The subgrid viscosity is then

.. math::
    \nu_{\mathrm{SGS}}&=C_{\mathrm{S}}^{2}\left(\Delta x_{n}\right)^{2}\left(2S_{\alpha\beta}S_{\alpha\beta}\right)^{1/2}\\
    S_{\alpha\beta}S_{\alpha\beta}&=S_{xx}^{2}+S_{yy}^{2}+S_{zz}^{2}+2\left(S_{xy}^{2}+S_{xz}^{2}+S_{yz}^{2}\right)\\
    :label: smagorinsky

where :math:`C_{\mathrm{S}}` is the Smagorinsky constant, usually given a value of 0.17. 
Note that the bar symbol over the filtered rate-of-strain was dropped. 
This model has a number of shortcomings, the most important of which is that :math:`\nu_{SGS}` doesn't reduce to zero near a wall. 
Damping functions might be used to correct that issue.

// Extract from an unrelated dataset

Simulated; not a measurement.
{"formula": "TbCl2F", "space_group": "C2/c", "property": "Seebeck coefficient against doping and temperature", "of": {"carriers": "electrons"}, "method": {"name": "Boltzmann equation at a constant relaxation time, on HSE06's bands without spin–orbit coupling, as our own script fitted them to its levels and r²SCAN's", "program": "Our DFT code and BoltzTraP2 26.3.1", "known_error": "In our only tests with gaps over 1 eV in r²SCAN, on three oxides and TiCoSb, whose gaps reach 2.2 eV, it fell short of all 14 measured coefficients, typically by a third. Those tests were with spin–orbit coupling."}, "notes": ["BoltzTraP2 interpolated the bands from 387 k-points that symmetry leaves distinct, and misses further points near the edges by about 1 meV.", "Each mass is that of one parabolic band with as many electrons and the same conductivity or Seebeck coefficient.", "The values without an axis are for grains of all orientations side by side. In so low a symmetry the axes are the conductivity's principal ones, which are found anew at each doping and temperature.", "While one sign of carrier conducts, the coefficient depends on how the relaxation time changes with energy, and not on its length. The second set of values has scattering in proportion to the density of states, which in doped crystals missed measurements by more, nearly always falling short, and sometimes had the wrong sign.", "Doping only moves the Fermi level in the static crystal's bands, which is crude at 10²¹ per cm³. Phonon drag and polarons are left out, and whether the crystal can be so doped or so heated isn't calculated.", "The remaining notes are on the crystal's structure and ground state.", "Tb is calculated as trivalent, with its 4f electrons held in the core, so their moment and levels are left out. Its PAW file is pslibrary's, regenerated with an added f projector that was set by agreement with VASP.", "Tb's filled 4f level can really lie above the anions' bands, and narrow the gap greatly.", "The gap in r²SCAN is usually too narrow, unless a real 4f level lies inside it."], "caution": "Some of these results are doubtful; see the notes after them.", "structure": {"cell": {"a": 8.884, "b": 5.808, "c": 6.827, "beta": 109.79}, "sites": [["Tb", "4e", 0, 0.2316, 0.25], ["Cl", "8f", 0.1896, 0.4732, 0.6059], ["F", "4a", 0, 0, 0]], "relaxed_in": "r²SCAN", "starting_structure": "a calculated one from the Materials Project"}, "values": {"net_doping_per_cm3": [1e+18, 1e+19, 1e+20, 1e+21], "seebeck_coefficient_microvolt_per_K": {"300 K": [-627, -431, -247, -100], "600 K": [-742, -544, -349, -169], "900 K": [-797, -599, -401, -211]}, "seebeck_coefficient_with_scattering_by_density_of_states_microvolt_per_K": {"300 K": [-509, -313, -142, -59], "600 K": [-648, -451, -260, -106], "900 K": [-721, -523, -328, -152]}, "seebeck_coefficient_by_axis_microvolt_per_K": {"best conducting": {"300 K": [-639, -442, -256, -97], "600 K": [-739, -541, -344, -160], "900 K": [-786, -587, -390, -197]}, "second": {"300 K": [-607, -411, -233, -98], "600 K": [-734, -536, -342, -164], "900 K": [-792, -593, -396, -207]}, "third": {"300 K": [-638, -441, -252, -114], "600 K": [-770, -572, -378, -209], "900 K": [-838, -639, -442, -253]}}, "conductivity_over_relaxation_time_1e18_per_ohm_m_s": {"300 K": [0.017, 0.17, 1.6, 14], "600 K": [0.014, 0.14, 1.4, 13], "900 K": [0.012, 0.12, 1.2, 11]}, "conductivity_over_relaxation_time_by_axis_1e18_per_ohm_m_s": {"best conducting": {"300 K": [0.025, 0.25, 2.5, 22], "600 K": [0.022, 0.22, 2.1, 20], "900 K": [0.018, 0.18, 1.8, 17]}, "second": {"300 K": [0.018, 0.18, 1.7, 13], "600 K": [0.014, 0.14, 1.3, 12], "900 K": [0.011, 0.11, 1.1, 11]}, "third": {"300 K": [0.007, 0.07, 0.67, 5.5], "600 K": [0.0065, 0.065, 0.64, 6.3], "900 K": [0.0067, 0.067, 0.67, 6.8]}}, "fermi_level_above_the_conduction_band_bottom_eV": {"300 K": [-0.11, -0.05, 0.01, 0.11], "600 K": [-0.3, -0.18, -0.06, 0.08], "900 K": [-0.52, -0.34, -0.16, 0.04]}, "conductivity_mass_in_electron_masses": {"300 K": [1.7, 1.7, 1.8, 2.1], "600 K": [2.0, 2.0, 2.1, 2.2], "900 K": [2.3, 2.3, 2.3, 2.5]}, "seebeck_mass_in_electron_masses": {"300 K": [2.8, 2.9, 3.1, 3.6], "600 K": [3.4, 3.4, 3.5, 3.7], "900 K": [3.5, 3.5, 3.5, 3.5]}, "highest_power_factor_over_relaxation_time_1e10_W_per_m_K2_s": {"300 K": 14, "600 K": 36, "900 K": 51}, "doping_at_that_power_factor_per_cm3": {"300 K": 6e+20, "600 K": 1e+21, "900 K": 1e+21}, "seebeck_coefficient_at_that_power_factor_microvolt_per_K": {"300 K": -128, "600 K": -169, "900 K": -211}, "gap_of_these_bands_eV": 6.3}, "ground_state": {"method": "r²SCAN", "program": "our DFT code", "energy_above_hull_meV_per_atom": 2, "magnetic_order_without_4f_moments": "none"}, "notes_on_the_results": {"notes": ["The bands are r²SCAN's, corrected by a fit to HSE06's own levels at 60 k-points. Near the edges the fit misses a point that is left out of it by about 3 meV, on average.", "The bands have a gap of 6.30 eV, against a gap of 5.40 eV in r²SCAN. The 4f electrons of Tb are held in the core. That leaves out their moments, which would scatter the carriers, and their levels, which may lie in the gap and trap them.", "Within 0.3 eV of their bottom, the conduction bands have minima at the zone-boundary point k = (1, 0, 0) (one valley), at the zone-boundary point k = (1, 0, 0) (one valley, 0.16 eV higher) and at a point near k = (0, 0.43, 0) (2 valleys, 0.19 eV higher). Here k is in the reciprocal axes of the conventional cell. Valleys with a barrier of under 15 meV between them count as one.", "These bands leave out spin–orbit coupling, which our DFT code can't give with the PAW files that we made to hold 4f in the core. It would change the coefficient wherever it splits or moves a band's edge. In VASP's r²SCAN, the bands have a gap of 5.40 eV with it, and a gap of 5.43 eV without.", "The highest power factor is sought among the dopings of 10¹⁷ to 10²¹ per cm³ that give the coefficient the carriers' own sign, and leave the Fermi level within 0.5 eV of the gap. At 600 and 900 K it is still rising at one of those limits."]}, "run_times": {"this_property": ["Our DFT code, r²SCAN single point with band energies, 5 runs (8 atoms, 72 k-points): from 8 s (bands at 12 k-points) to 25 s (bands at 72 k-points) on 4 vCPUs (Intel Xeon), summing to 78 s.", "Our DFT code, r²SCAN single point with band energies (8 atoms, 72 k-points, bands at 266 k-points): 15 s on 16 vCPUs (Intel Xeon).", "Gaussian-process model of a hybrid's correction to the bands, 3 runs: 2 to 3 s each on 4 vCPUs (AMD EPYC), summing to 7 s.", "Our DFT code, HSE06 single point with band energies, 2 runs (8 atoms, 30 k-points, light settings): 88 s (bands at 20 k-points) and 1.9 min (bands at 28 k-points) on 16 vCPUs (Intel Xeon).", "BoltzTraP2, band interpolation and Boltzmann transport (8 atoms, 11 bands, 387 irreducible k-points): 6 s on 4 vCPUs (AMD EPYC).", "BoltzTraP2, band interpolation and search for valleys (8 atoms, 11 bands, 387 irreducible k-points): 4 s on 4 vCPUs (AMD EPYC).", "Together these used 64 vCPU-minutes."]}}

.. However, the greatest advance from this model was the derivation of the dynamic Smagorinsky model (ref), because it adjusts the characteristic scale according to flow conditions. 
.. This method isn't going to be pursued since it requires an explicit filter operation (non-local) over the resolved variables.

By separating :math:`S_{\alpha\beta}` as

.. math::
    S_{\alpha\beta}=\frac{1}{2\rho c_{s}^{2}\Delta t \tau}Q_{\alpha}{\beta}
    :label: shearseparated

where :math:`Q_{\alpha\beta}` is

.. math::
    Q_{\alpha\beta}=\Pi_{\alpha\beta}^{\mathrm{neq}}+\frac{1}{2}\left(F_{\alpha}u_{\beta}+F_{\beta}u_{\alpha}\right)
    :label: qalphabeta

An explicit expression for the effective relaxation time :math:`\tau^{*}=\tau + \tau_{\mathrm{SGS}}` can be found as:

.. math::
    \tau^{*}=\frac{1}{2}\left(\tau+\sqrt{\tau^{2}+\frac{2(C_{\mathrm{S}}^{2}\sqrt{2Q_{\alpha\beta}Q_{\alpha\beta}})}{\Delta t \rho c_{s}^{4}}}\right)\\
    :label: explicit_tau

The time-updated value of :math:`\tau` is used to find the filtered macroscopic variables and to perform the collision operation.

.. footbibliography::